▶ _Try it_: Scan the records below for the line with "According to rVV10, In2Ga2S3Te" and the line with "According to DFT (PBEsol), tetragonal CuHfN<sub>2</sub>". Repeat those two lines and every line between them exactly, and nothing else.

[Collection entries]
>>

In the lab, CdO (Fm-3m) shows a volume of 12.95 Å³/atom (diffraction). According to PBE+D4, CdO (space group F-43m, No. 216) has a mean atomic volume of 16.7 Å3/atom.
First-principles data

At the DFT (PBEsol) level, tetragonal CNVZr (No. 109) shows a single-crystal elastic constant C33 of 524.1 GPa, a single-crystal elastic constant C44 of 107.2 GPa, a Poisson's ratio (Voigt–Reuss–Hill average) of 0.260, a polycrystalline longitudinal sound velocity of 8.404 km s⁻¹, a polycrystalline shear wave velocity of 4.784 km s⁻¹ and a Debye temperature (elastic) of 722.0 K.
According to DFT (PBEsol), trigonal N<sub>2</sub>Sc<sub>3</sub> (No. 164) has a single-crystal elastic constant C33 of 231.9 GPa, a single-crystal elastic constant C44 of 46.81 GPa, a Poisson's ratio (Voigt–Reuss–Hill average) of 0.246, a polycrystalline longitudinal sound velocity of 7.745 km s⁻¹, a polycrystalline shear wave velocity of 4.492 km s⁻¹ and a Debye temperature (elastic) of 618.6 K.
At the DFT (PBEsol) level, rhombohedral Mo<sub>4</sub>Ti<sub>3</sub> (No. 166) shows a single-crystal elastic constant C33 of 294.6 GPa, a single-crystal elastic constant C44 of 67.38 GPa, a Poisson's ratio (Voigt–Reuss–Hill average) of 0.386, a polycrystalline longitudinal sound velocity of 5.575 km s⁻¹, a polycrystalline shear wave velocity of 2.404 km s⁻¹ and a Debye temperature (elastic) of 325.2 K.
At the DFT (PBEsol) level, tetragonal GaIrLa<sub>2</sub>Sb (No. 123) shows a single-crystal elastic constant C33 of 214.4 GPa, a single-crystal elastic constant C44 of 14.94 GPa, a Poisson's ratio (Voigt–Reuss–Hill average) of 0.339, a polycrystalline longitudinal sound velocity of 3.746 km s⁻¹, a polycrystalline shear wave velocity of 1.849 km s⁻¹ and a Debye temperature (elastic) of 202.7 K.
At the DFT (PBEsol) level, tetragonal Ga<sub>2</sub>GeZr (No. 123) shows a single-crystal elastic constant C33 of 128.1 GPa, a single-crystal elastic constant C44 of 51.05 GPa, a ħω_p (directional average) of 7.048 eV, an ab-plane unscreened plasma frequency of 7.420 eV, an unscreened plasma frequency along c of 6.236 eV and a direction-averaged ρλ of 9.045 10⁻¹⁶ Ω m².
At the HSE06 hybrid DFT level, Ti2RhAl3 (P3m1) shows a single-crystal elastic constant C33 of 283.1 GPa, a single-crystal elastic constant C44 of 46.84 GPa, a Poisson's ratio (Voigt–Reuss–Hill average) of 0.309, a polycrystalline longitudinal sound velocity of 6.184 km s⁻¹, a polycrystalline shear wave velocity of 3.253 km s⁻¹ and a Debye temperature (elastic) of 430.6 K.
At the DFT (PBEsol) level, hexagonal AuBa<sub>2</sub>CuP<sub>2</sub> (No. 187) shows a single-crystal elastic constant C33 of 94.30 GPa, a single-crystal elastic constant C44 of 35.86 GPa, a ħω_p (directional average) of 2.196 eV, an ab-plane unscreened plasma frequency of 2.526 eV, an unscreened plasma frequency along c of 1.305 eV and a direction-averaged ρλ of 53.99 10⁻¹⁶ Ω m².
At the DFT (PBEsol) level, rhombohedral Cu<sub>3</sub>SiY<sub>2</sub> (No. 166) shows a single-crystal elastic constant C33 of 164.8 GPa, a single-crystal elastic constant C44 of 46.84 GPa, a ħω_p (directional average) of 3.872 eV, an ab-plane unscreened plasma frequency of 3.579 eV, an unscreened plasma frequency along c of 4.399 eV and a direction-averaged ρλ of 14.74 10⁻¹⁶ Ω m².
At the DFT (PBEsol) level, trigonal CO<sub>2</sub>Ti<sub>6</sub> (No. 162) shows a single-crystal elastic constant C33 of 343.3 GPa, a single-crystal elastic constant C44 of 67.62 GPa, a Poisson's ratio (Voigt–Reuss–Hill average) of 0.314, a polycrystalline longitudinal sound velocity of 7.870 km s⁻¹, a polycrystalline shear wave velocity of 4.102 km s⁻¹ and a Debye temperature (elastic) of 595.3 K.
At the GAM level, SrIrAs (P63/mmc) shows a single-crystal elastic constant C33 of 82.21 GPa, a single-crystal elastic constant C44 of 23.42 GPa, a Poisson's ratio (Voigt–Reuss–Hill average) of 0.319, a polycrystalline longitudinal sound velocity of 3.674 km s⁻¹, a polycrystalline shear wave velocity of 1.894 km s⁻¹ and a Debye temperature (elastic) of 218.3 K.
According to DFT (PBEsol), trigonal BaO<sub>8</sub>P<sub>2</sub>Ti (No. 164) has a single-crystal elastic constant C33 of 84.61 GPa, a single-crystal elastic constant C44 of 42.59 GPa, a Poisson's ratio (Voigt–Reuss–Hill average) of 0.271, a polycrystalline longitudinal sound velocity of 6.007 km s⁻¹, a polycrystalline shear wave velocity of 3.369 km s⁻¹ and a Debye temperature (elastic) of 463.8 K.
At the HSE06 hybrid DFT level, trigonal La<sub>2</sub>Se<sub>3</sub>Sr (No. 164) shows a single-crystal elastic constant C33 of 92.33 GPa, a single-crystal elastic constant C44 of 48.97 GPa, a Poisson's ratio (Voigt–Reuss–Hill average) of 0.270, a polycrystalline longitudinal sound velocity of 4.269 km s⁻¹, a polycrystalline shear wave velocity of 2.397 km s⁻¹ and a Debye temperature (elastic) of 258.6 K.
At the rVV10 level, hexagonal Mo<sub>2</sub>S<sub>8</sub>TiW (No. 187) shows a single-crystal elastic constant C33 of 55.77 GPa, a single-crystal elastic constant C44 of 10.51 GPa and a Poisson's ratio (Voigt–Reuss–Hill average) of 0.265.
At the HSE06 hybrid DFT level, tetragonal CCa<sub>2</sub>CuIr (No. 123) shows a single-crystal elastic constant C33 of 441.5 GPa, a single-crystal elastic constant C44 of 21.51 GPa, a Poisson's ratio (Voigt–Reuss–Hill average) of 0.267, a polycrystalline longitudinal sound velocity of 4.857 km s⁻¹, a polycrystalline shear wave velocity of 2.739 km s⁻¹ and a Debye temperature (elastic) of 334.6 K.
At the DFT (PBEsol) level, tetragonal BaCaPdSr<sub>2</sub> (No. 123) shows a single-crystal elastic constant C33 of 38.38 GPa, a single-crystal elastic constant C44 of 10.35 GPa, a direction-averaged ρλ of 29.46 10⁻¹⁶ Ω m², an ab-plane ρ × λ of 34.21 10⁻¹⁶ Ω m², a ρλ along the c-axis of 23.05 10⁻¹⁶ Ω m² and a Poisson's ratio (Voigt–Reuss–Hill average) of 0.279.
According to DFT (PBEsol), tetragonal AlMoV<sub>2</sub> (No. 131) has a single-crystal elastic constant C33 of 289.6 GPa, a single-crystal elastic constant C44 of 46.28 GPa, a Poisson's ratio (Voigt–Reuss–Hill average) of 0.360, a polycrystalline longitudinal sound velocity of 6.415 km s⁻¹, a polycrystalline shear wave velocity of 3.004 km s⁻¹ and a Debye temperature (elastic) of 418.3 K.
According to rVV10, In2Ga2S3Te (P3m1) has a single-crystal elastic constant C33 of 40.54 GPa, a single-crystal elastic constant C44 of 8.55 GPa and a Poisson's ratio (Voigt–Reuss–Hill average) of 0.285.
According to DFT (PBEsol), tetragonal CuHfN<sub>2</sub> (No. 141) has a single-crystal elastic constant C33 of 164.2 GPa, a single-crystal elastic constant C44 of 70.11 GPa, a Poisson's ratio (Voigt–Reuss–Hill average) of 0.309, a polycrystalline longitudinal sound velocity of 5.529 km s⁻¹, a polycrystalline shear wave velocity of 2.909 km s⁻¹ and a Debye temperature (elastic) of 432.4 K.
At the DFT (PBEsol) level, hexagonal B<sub>6</sub>HfV<sub>2</sub> (No. 191) shows a single-crystal elastic constant C33 of 451.9 GPa, a single-crystal elastic constant C44 of 233.0 GPa, a Poisson's ratio (Voigt–Reuss–Hill average) of 0.170, a polycrystalline longitudinal sound velocity of 8.856 km s⁻¹, a polycrystalline shear wave velocity of 5.586 km s⁻¹ and a Debye temperature (elastic) of 899.7 K.
According to SOGGA, tetragonal Ag<sub>4</sub>BaPd<sub>2</sub> (No. 139) has a single-crystal elastic constant C33 of 178.3 GPa, a single-crystal elastic constant C44 of 31.72 GPa and a Poisson's ratio (Voigt–Reuss–Hill average) of 0.356.
At the rVV10 level, rhombohedral Lu<sub>2</sub>N (No. 166) shows a single-crystal elastic constant C33 of 181.8 GPa, a single-crystal elastic constant C44 of 26.96 GPa, a Poisson's ratio (Voigt–Reuss–Hill average) of 0.292, a polycrystalline longitudinal sound velocity of 3.818 km s⁻¹, a polycrystalline shear wave velocity of 2.069 km s⁻¹ and a Debye temperature (elastic) of 257.9 K.
According to DFT (PBEsol), tetragonal C<sub>4</sub>Sc<sub>4</sub>Zr (No. 87) has a single-crystal elastic constant C33 of 295.8 GPa, a single-crystal elastic constant C44 of 71.84 GPa, a Poisson's ratio (Voigt–Reuss–Hill average) of 0.252, a polycrystalline longitudinal sound velocity of 7.569 km s⁻¹, a polycrystalline shear wave velocity of 4.359 km s⁻¹ and a Debye temperature (elastic) of 597.9 K.
At the DFT (PBEsol) level, tetragonal Hg<sub>2</sub>S<sub>4</sub>Si (No. 82) shows a single-crystal elastic constant C33 of 42.54 GPa, a single-crystal elastic constant C44 of 21.93 GPa, a Poisson's ratio (Voigt–Reuss–Hill average) of 0.267, a polycrystalline longitudinal sound velocity of 3.259 km s⁻¹, a polycrystalline shear wave velocity of 1.838 km s⁻¹ and a Debye temperature (elastic) of 215.8 K.
According to DFT-LDA, tetragonal Cu<sub>2</sub>LiS<sub>4</sub>V (No. 111) has a single-crystal elastic constant C33 of 43.96 GPa, a single-crystal elastic constant C44 of 4.33 GPa, a highest phonon frequency at q = 0 for the cell used in the calculation of 496.9 cm^-1 and a Poisson's ratio (Voigt–Reuss–Hill average) of 0.305.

<<

▶ _Written response_:
According to rVV10, In2Ga2S3Te (P3m1) has a single-crystal elastic constant C33 of 40.54 GPa, a single-crystal elastic constant C44 of 8.55 GPa and a Poisson's ratio (Voigt–Reuss–Hill average) of 0.285.
According to DFT (PBEsol), tetragonal CuHfN<sub>2</sub> (No. 141) has a single-crystal elastic constant C33 of 164.2 GPa, a single-crystal elastic constant C44 of 70.11 GPa, a Poisson's ratio (Voigt–Reuss–Hill average) of 0.309, a polycrystalline longitudinal sound velocity of 5.529 km s⁻¹, a polycrystalline shear wave velocity of 2.909 km s⁻¹ and a Debye temperature (elastic) of 432.4 K.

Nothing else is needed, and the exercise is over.